■ Selected passage
Content starts

RSS

Inline SCM: A Proposal For A Better SVN or Git

Recently, my team had to shift focus in development slightly. Our changes required us to go back to the latest QA verified build in our source control repository (in our case Subversion). We started working off of this version to ensure that any new stuff was branching off from a verified source. There are some problems with this, of course. Source control programs have great ability to tag, branch, and merge code. One thing that is weak is reverting and rolling back changes.

An Example

Joe at Apple checks in r1000 to his team’s SVN repository. This version marks the release candidate of, say, PhotoBooth 1.0. QA tests this version and confirms it works, and Apple ships r1000. Gearing up for the next release, Joe’s team start commiting to the repository. Joe checks in r1500, which is in very good condition. Over the last 500 checkins, Joe’s team has added a bunch of cool new features and fixed up a bunch of pesky bugs that existed in r1000 (the last public release). The only thing wrong with r1500 is that a few of the new features are not quite implemented, and some things that worked in r1000 don’t work in r1500.

Now, Steve Jobs rolls into Joe’s office and has a great idea for a new quick feature to add to Photo Booth, and he wants that new feature done and released to the public in one week. This new feature itself won’t take long at all, but for Joe’s team to fix all the things wrong with r1500, they would need much longer than a week. So instead, Joe reverts back to r1000, which he know works pretty well. The team branches and works off of r1000 and creates the new feature Steve wanted. They are now ready for release.

But… old bugs that were fixed between r1000 and r1500 are now reappearing. Since all the work that’s taken place in between r1000 and r1500 (new features and bug fixes) was dropped to get this new release out, many old problems that were fixed come back up.

Now begins the painful process of seeing at which commit points certain bugs were fixed and then trying to merge all of these back. This is a pain, messy, and needs to be reworked.

A New Way

I suggest a new way to handle source control management. SCM has always done a great job of tracking changes among a large set of files. The one thing it does not do so great a job on is tracking changes within the same file. SVN will let you diff between two file revisions, but we cannot comment what specifically changed at the code level, nor can we even comment what happened at the file level, only at the commit level.

Consider the following screenshot:

svn

Imagine if XCode or any IDE of your choice would handle your SCM. Any time you chose to do a commit, you would be presented with a global list of all files that had modifications (ie: svn stat). You would then go through these modified files and be presented with a diff of the previous revision and the current revision (ie: FileMerge). Instead of just confirming that you are changing what you think you are changing, you take a little extra time for each commit. In place of just writing a commit message for the entire commit with many files, you can write a separate commit message for each particular block of code that changed. This could become tedious, but there could be easy ways to select large portions of a file and mark them all as the same Change.

For example, say we are cleaning up a large method. We might have many different changes here and there every few lines, but all of these little changes group together to make one large Change: that of cleaning up this method. So instead of commenting each one of these minor changes, we would just comment the larger Change and say “we cleaned up this method.” Just having this sort of inlining could greatly help trying to trackdown when some piece of code changed somehwere in the history of the repository and why. As of right now, if you are trying to figure out what changed in a particular file, the only information you have is the commit message, which usually is only a line or two and covers the entire commit not a specific part of it.

Content ends

■ Work order 1
According to the inline SCM proposal, which revision did Apple ship after QA confirmed that it works?
■ Work order 2
Using the inline SCM proposal, explain why old bugs reappear once Joe's team has built the new feature on r1000.

■ Data excerpts
Content starts

These notes report only estimates from a machine-learned model of what the named methods would give, not calculations or measurements. Some random noise has been added.

In this work, the total complex binding energy (summed formation energies of the neutral constituents minus that of the neutral cluster) for a vacancy whose nearest neighbours include one Se and two Te in diamond cubic Si (Fd-3m) at the ML-estimated DFT-HSE06 level is about 8.3 eV.
The ML-estimated DFT-r2SCAN functional places the relaxed work of separation (cost per unit area of detaching the film, with the impurity on the more favourable face) for Bi(0001) on Ta2C(01-12) (anti-CdI2 type) with H impurities at 8.8e14 cm⁻² trapped beneath the film (remark: not checked against measurements) at 0.5 J m⁻².
For a system consisting of a single Ta interstitial trapped by the Bi3V complex in α-germanium, the ML-estimated DFT-HSE06 interstitial detachment energy (cost of moving the added interstitial far from the cluster, all species neutral) is 1.4 eV.
For the pairing energy (neutral pair from neutral constituents, energy released on pairing) of oxygen in an interstitial position adjacent to a manganese substitutional (Oᵢ–Mn_Si) in Si, ML-estimated DFT-HSE06 yields 0.4 eV.
Entry for Si on Ge's site next to interstitial Zn in diamond-cubic Ge (Fd-3m): ML-estimated DFT-HSE06 binding energy of the complex (energy cost of separating the pair) for neutral pair from neutral constituents = 0.6 eV.
Q: What is the ML-estimated DFT-r2SCAN relaxed separation work for a film of Pd(111) on Pt-terminated PtCoO2(0001) (delafossite type) with 8.3e14 atoms/cm² of O at the interface (remark: not checked against measurements)? A: 2.6 J m⁻².
Our ML-estimated DFT-HSE06 estimate of the binding energy (positive if they attract) (between neutral defects) for interstitial Nb next to interstitial Pd in tetragonal SrTiO3 (I4/mcm) is 0.93 eV.
The ML-estimated DFT-HSE06 attachment energy (one extra neutral interstitial joining a neutral cluster, positive if bound) for the complex formed when one F atom in an interstitial position joins a dopant-vacancy complex of composition Ga2V in Ge is about 2.4 eV.
Turning to the Ni(111)/WO3(010) (monoclinic tungsten trioxide type) boundary decorated with 7.2 atoms/nm² of Cl (remark: this method failed a lab check: a work of adhesion's change between two substrates), the ML-estimated r2SCAN+rVV10 relaxed separation work amounts to 0.3 J m⁻².
This section concerns the interface between W(110) and TiSi-terminated Ti5Si3(10-11) (Mn5Si3 type) containing Al at a coverage of 1/3 ML (remark: this method has passed no lab check, and failed one on pairs that react), whose relaxed work of adhesion in ML-estimated r2SCAN+rVV10 is 3.9 J m⁻².
Evaluating the E$_{bind}$ (positive means attraction) for neutral defects for Zr substituting for Cu adjacent to the Mn interstitial ($\mathrm{Zr_{Cu}}$–$\mathrm{Mn_{i}}$) in cuprite Cu$_2$O with ML-estimated DFT-HSE06 gives about 2.3 eV.
The work of adhesion (energy per area to part the interface into relaxed surfaces, leaving the impurity where the energy is lower) for Au(001) on Si-terminated CoSi(111) (FeSi type) with 1.1e15 atoms/cm² of Mn between them (remark: not checked against measurements), according to ML-estimated DFT-r2SCAN, is 2.80 J m⁻².
For a system consisting of Na on Ge's site next to interstitial F in diamond-cubic Ge (Fd-3m), the ML-estimated DFT-HSE06 complex binding energy for neutral defects (> 0 is attractive) is about 1.94 eV.

Estimated by a model fitted to DFT

Crystal	Symmetry	System	Method	Result
diamond-cubic Ge	Fd-3m	Al on Ge's site next to interstitial N	estimated HSE	binding energy (positive if they attract) (Al_Ge(-1) + N_i(+1) → Al_Ge–N_i(0)) 1.06 eV
ferroelectric orthorhombic HfO2	-	Ni incorporated on the Hf sublattice next to Na incorporated on the Hf sublattice	ML-HSE	binding energy (positive if they attract) (Na_Hf(0) + Ni_Hf(0) → Na_Hf–Ni_Hf(0)) 1.24 eV
c-Si	-	Cl interstitial defect next to a C interstitial defect	ML-predicted HSE	binding energy (positive if they attract) (between neutral defects) 2.21 eV
zinc-blende GaAs	#216	Te incorporated on the As sublattice next to K incorporated on the Ga sublattice	estimated HSE	binding energy (positive if they attract) (K_Ga(0) + Te_As(+1) → K_Ga–Te_As(+1)) 0.4 eV
wurtzite AlN	#186	interstitial N next to Fe incorporated on the Al sublattice	estimated HSE	binding energy (positive if they attract) (Fermi level at the valence band's top) 0.11 eV
ordered Hf0.5Zr0.5O2	#7	Fe incorporated on the Hf sublattice next to As incorporated on the Zr sublattice, ordered alloy	estimated HSE	binding energy (positive if they attract) (Fermi level at the conduction band's bottom) -0.8 eV
4H-SiC	#186	Fe interstitial defect next to Cl incorporated on the C sublattice	ML-HSE	binding energy (positive if they attract) (Cl_C(-1) + Fe_i(0) → Cl_C–Fe_i(-1)) 1.06 eV
wurtzite ZnO	#186	K interstitial defect next to B incorporated on the Zn sublattice	estimated HSE	binding energy (positive if they attract) (between neutral defects) -0.23 eV
bixbyite In2O3	#206	Ca incorporated on the In sublattice next to Be incorporated on the In sublattice	ML-HSE	binding energy (positive if they attract) (Be_In(-1) + Ca_In(-1) → Be_In–Ca_In(-2)) -0.19 eV
α-quartz SiO2	#154	interstitial Si next to a Cu interstitial defect	ML-predicted HSE	binding energy (positive if they attract) (Cu_i(+1) + Si_i(+2) → Cu_i–Si_i(+3)) -1.64 eV
corundum (Al2O3)	-	Ni interstitial defect next to Fe incorporated on the Al sublattice	estimated HSE	binding energy (positive if they attract) (Fe_Al(0) + Ni_i(+1) → Fe_Al–Ni_i(+1)) 0.65 eV
2H-MoS2	#194	O interstitial defect next to Cl incorporated on the S sublattice	ML-HSE	binding energy (positive if they attract) (Fermi level at the valence band's top) 0.17 eV
wurtzite GaN	-	Cr interstitial defect next to a N vacancy defect	ML-predicted HSE	binding energy (positive if they attract) (v_N(0) + Cr_i(0) → v_N–Cr_i(0)) 2.5 eV
β-Si3N4	#176	Li interstitial defect next to a N vacancy defect	surrogate HSE	binding energy (positive if they attract) (v_N(-1) + Li_i(-1) → v_N–Li_i(-2)) 2.8 eV
monoclinic ZrO2	-	H interstitial defect next to S incorporated on the O sublattice	estimated HSE	binding energy (positive if they attract) (Fermi level at mid-gap) 0.31 eV
hafnon (HfSiO4)	-	vanadium interstitial defect next to Ti incorporated on the Hf sublattice	ML-estimated HSE	binding energy (positive if they attract) (Ti_Hf(0) + vanadium_i(+3) → Ti_Hf–vanadium_i(+3)) 0.54 eV
α-quartz GeO2	-	Mn interstitial defect next to a Cu interstitial defect	ML-predicted HSE	binding energy (positive if they attract) (Cu_i(-1) + Mn_i(0) → Cu_i–Mn_i(-1)) 1.06 eV
c-BN	-	Li incorporated on the B sublattice next to F incorporated on the N sublattice	surrogate HSE	binding energy (positive if they attract) (F_N(0) + Li_B(-2) → F_N–Li_B(-2)) 2.17 eV
zinc-blende Si0.5Ge0.5	-	N incorporated on the Si sublattice next to Ga incorporated on the Ge sublattice, ordered alloy	ML-estimated HSE	binding energy (positive if they attract) (Fermi level at mid-gap) 0.79 eV
zinc-blende InP	#216	In vacancy defect next to Sc incorporated on the In sublattice	surrogate HSE	binding energy (positive if they attract) (Sc_In(0) + v_In(0) → Sc_In–v_In(0)) 0.09 eV
bromellite (BeO)	-	H interstitial defect next to Ba incorporated on the Be sublattice	surrogate HSE	binding energy (positive if they attract) (Ba_Be(0) + H_i(-1) → Ba_Be–H_i(-1)) 0.64 eV
B1 MgO	-	Re incorporated on the Mg sublattice next to Cl incorporated on the O sublattice	estimated HSE	binding energy (positive if they attract) (between neutral defects) 1.65 eV
beta-Ga2O3	#12	Cu interstitial defect next to Li incorporated on the Ga sublattice	surrogate HSE	binding energy (positive if they attract) (Li_Ga(-2) + Cu_i(+1) → Li_Ga–Cu_i(-1)) 1.75 eV
zinc-blende GaSb	F-43m	interstitial Cl next to interstitial N	estimated HSE	binding energy (positive if they attract) (Cl_i(-1) + N_i(-1) → Cl_i–N_i(-2)) 0.2 eV
hexagonal La2O3	-	Si incorporated on the La sublattice next to Al incorporated on the La sublattice	ML-estimated HSE	binding energy (positive if they attract) (Al_La(0) + Si_La(-1) → Al_La–Si_La(-1)) 0.33 eV
rutile SnO2	#136	interstitial Sn next to P incorporated on the Sn sublattice	estimated HSE	binding energy (positive if they attract) (P_Sn(+1) + Sn_i(+4) → P_Sn–Sn_i(+5)) -0.28 eV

Content ends

■ Final answer 1
r1000

■ Final answer 2
All the work done between r1000 and r1500, including the bug fixes, was dropped to get the new release out. As a result, many old problems that had been fixed come back up.